Shaun Levin

Meandering Thoughts

In Writing on September 17, 2020 at 1:40 pm

Many notebooks filled and forgotten, held onto, rarely revisited. What of those filled and unfulfilled notebook? Now, starting a new notebook with a new type of pen, one with memories of early school days. Throughout the 70s we wrote with fountain pens, maybe not dipped in ink, but definitely with cartridges, blue, and I see now that perhaps cursive is a result of writing with a quill or fountain pen. It’s easier to write in cursive, to keep the pen on the page, the nib wants to cling to the page.

It’s time to return to those filled notebooks, more than 20 years of notebooks, maybe chronologically from when I began to keep them in earnest, London in the mid-90s, or maybe a more random approach, a notebook from here and there. Working backwards from now doesn’t appeal. I like the idea of going back to the start of my life as a writer, and by writer I mean someone who writes all the time, someone with something to show for the daily showing up to the page.

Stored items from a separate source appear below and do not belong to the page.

First-principles data

1. InBi2Te4 (R-3m), ultrathin sheet, 1 layer: r2SCAN+D4 N(E) within ~0.2 eV of EF 0.489 states/eV per atom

crystal  system  theory  remark  mixing energy relative to isostructural HfSe2 and HfS2 sheets [meV/atom]
ordered HfSe1.5S0.5  freestanding sheet  PBEsol  doubtful: the cell and its end members may not have kept one structure  1.393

First-principles data

MgZrIrIn (space group F-43m)
functional: DFT-LDA
static dielectric constant: 35.7

TiSiC2 (space group R3m), +2% biaxial strain parallel to (0001)
functional: r2SCAN+D3(BJ)
static dielectric constant: 18.2

MgY4Se7 (space group Cm), +2% axial strain in the [010] direction
functional: DFT (PBEsol)
remark: doubtful
static dielectric constant: 20.8

In2AlGaSe6 (space group P1), external pressure of 8 GPa
functional: r2SCAN meta-GGA
static dielectric constant: 10.8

compound, system, method, remark, result
a-InGaZnO4, "O atom (bonded to 1 In and 3 Zn at 1.98 to 2.21 Å), sample 5, generated by quenching, no defect introduced", r²SCAN, such values missed their lab check; a learned potential made the glass, nuclear quadrupole coupling constant C_Q of ¹⁷O 4.08 MHz; EFG tensor asymmetry 0.45
clean Ru(10-10), "reaction MoO2Cl2 → MoOCl2* + O*, 0.92 nm² surface unit cell, gas-phase pressure of 10 Pa", transition-state theory on r2SCAN+rVV10, "this method missed its lab check on sticking probabilities; a higher saddle may lie on the way; r2SCAN+rVV10's magnetism here may be an artefact; the product can fall back, so it assumes a further step that takes 1 s; with estimated vibrations", "lg(r_net / s⁻¹) per site, competing pathways excluded, T = 150 °C -5.4; lg(r_net / s⁻¹) per site, competing pathways excluded, T = 250 °C -4.3; lg(r_net / s⁻¹) per site, competing pathways excluded, T = 350 °C -3.6; lg(r_net / s⁻¹) per site, competing pathways excluded, T = 450 °C -3.0"
α-cristobalite SiO2(101) with 4.9 single silanols per nm², "reaction Hf-O-H* + LaCp3 → Hf-O-La(C5H5)2* + CpH (next cycle's ligand exchange; following O-H* + HfCl4 → O-HfCl3* + HCl and then O-HfCl3* + H2O → O-HfCl2(OH)* + HCl and then O-HfCl2(OH)* + H2O → O-HfCl(OH)2* + HCl and then O-HfCl(OH)2* + H2O → O-Hf(OH)3* + HCl; the grafted Hf is bonded to one O and one OH of the surface), 1.63 nm² cell", r2SCAN+rVV10, -, new La-O bond length in the product 2.20 angstrom
H2O on bare alpha-Al2O3(1-102), "molecular adsorbate, areal density 0.82 nm⁻²", r2SCAN+rVV10, -, adsorbate binding energy E_b (more negative = stronger binding) -1.61 eV
the gas-phase dissociative electron attachment e⁻ + HfH3Cl → HfH2Cl + H⁻, -, B2GP-PLYP-D3(BJ)//ωB97X-D3(BJ), not checked against measurements, thermochemical onset at 0 K 2.77 eV
methyl-terminated OSG (SiCOH) with Me/Si ≈ 0.67 (Si27C18O45H54 cell), "reaction Si-CH3 + HBr → Si-Br + CH4 of one molecule with one Si-CH3 bond, TS structure, single representative site, starting from Si-C length 1.83 Å, attacked Si coordination 3 O + 1 C, leaving C coordination 3 H + 1 Si, angles at C of 109, 110 and 113 deg to the bond", r2SCAN+rVV10, the glass is a bond-switching model; other bonds change too, Bader charge on the attacked Si atom 3.15 e; AIM charge on the departing carbon atom -0.44 e; Bader charge of the bromine from the molecule -0.63 e; atoms-in-molecules (AIM) net charge of the transferred hydrogen 0.02 e
"a-HfO2, initial OH density 6.7 nm⁻², OH → Cl exchange 3.3 nm⁻²", cell area 1.20 nm², HSE06//r2SCAN+rVV10, "a rebuilt layer, which a real surface needn't reach; one patch of a glass that a learned potential made", "energy of the slab's highest occupied electronic state, with the vacuum level at zero -7.75 eV; LUMO level of the slab relative to vacuum -2.47 eV"
thermal ALD of Mo on Mo(110) using Mo(C6H6)2 and H2O, "doses: 10 Pa for 2 s then 100 Pa for 10 s, with 5 s purges", a mean-field microkinetic model on rev-vdW-DF2 (worse than guessing on published processes), "this model missed its lab check; the model has no sink for the precursor's carbon, so any that stays limits growth; saturation is unsure, as dense layers rebuild the surface; unlimited, CVD-like growth from an endless supply of gas, with solid C favoured; the precursor alone deposits more if its residues can form a compound", net Mo GPC at 400 °C 30 atoms/nm²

The pen flows easier with each line, the grip on it… but I’m still not sure if it’s a friendly writing tool, conducive to coherent writing, the fountain pen wants to slide, wants letters to merge, to keep going and going, to write words like antidisestablishmentarianism, a word Jill and I read in the dictionary back in the late 1970s and me being surprised she could work out its meaning by taking it apart. Books and words and reading were important in my family, although formal education was not highly regarded. The educated uncles were not considered successful, as if there was something lacking in people with a vast education, not something to look up to, slightly shameful, something that disprepared you for life. Looking good was important, being lean was important, going to the beach was important, working hard and making money was important. High school was all you needed + a way to make money by selling stuff. In that sense, I’ve lived much of my life with a sense of failure, that what I have accomplished has not given me the capital to live an independent and unrestricted life, and I have become one of the lamentable uncles, those with talent and learning, but lacking in the tools to make it in the world. Like anything we claim about ourselves, this isn’t entirely and always true, but it is on certain days and in a certain light.

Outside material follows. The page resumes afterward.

[r2SCAN] rock-salt BaSe (Fm-3m): density = 4.89 g/cm³, cohesive energy = 4.67 eV/atom; vs measured: density 5.02 g/cm³ (B1), cohesive energy 186 kcal/mol, or 4.03 eV per atom (six-coordinate structure)
[r2SCAN] RbNdTa2O6 (P1): density = 6.75 g/cm³, energy above competing phases = 84 meV/atom, states at Fermi level = 0.10 per eV per atom
[r2SCAN] Ba3Ru2P4 (P-1): density = 5.18 g/cm³, energy above competing phases = 46 meV/atom, cohesive energy = 4.69 eV/atom, states at Fermi level = 0.26 per eV per atom
[r2SCAN+U] CuCr2O4 (I4_1/amd): density = 5.40 g/cm³, energy above competing phases = 15 meV/atom; vs measured: density 5.4 g/cm³ (tetragonal spinel)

Have occasional diary entries: Early Utterances from a Writing Life, I, II, III, IV, X, XI. Like this:

Saturday, 11 March 2006: Not sure how I feel about this notebook. Too shiny, too white – maybe I just have to get used to it. Must set up more workshops, contact festivals. Add reviews to the website. Snow and blizzards expected in the North tonight. Slobodan Milosevic died in his cell today.

Monday, 13 March 2006: “I knew it would,” you said, and you ate some more.

He kept throwing his head back and making the kind of noise you make when you’re not sure if this is pleasurable or painful, but you know you don’t want it to stop.

“You’re delicious,” you said.

Because you thought it might be sour, tinny. You feared your lover would taste of rust. You’d tasted your own blood once, and it was like licking a tin can, something cold, like steel, as if that’s what you were made of.

By the end of the night there was a pixie hat of green left on the pillow, so you picked it up by the stem – almost weightless – and placed it by the bedside, tiny drops of pink water, very far from blood red, trickled onto the white surface and sat there like echoes of a lake.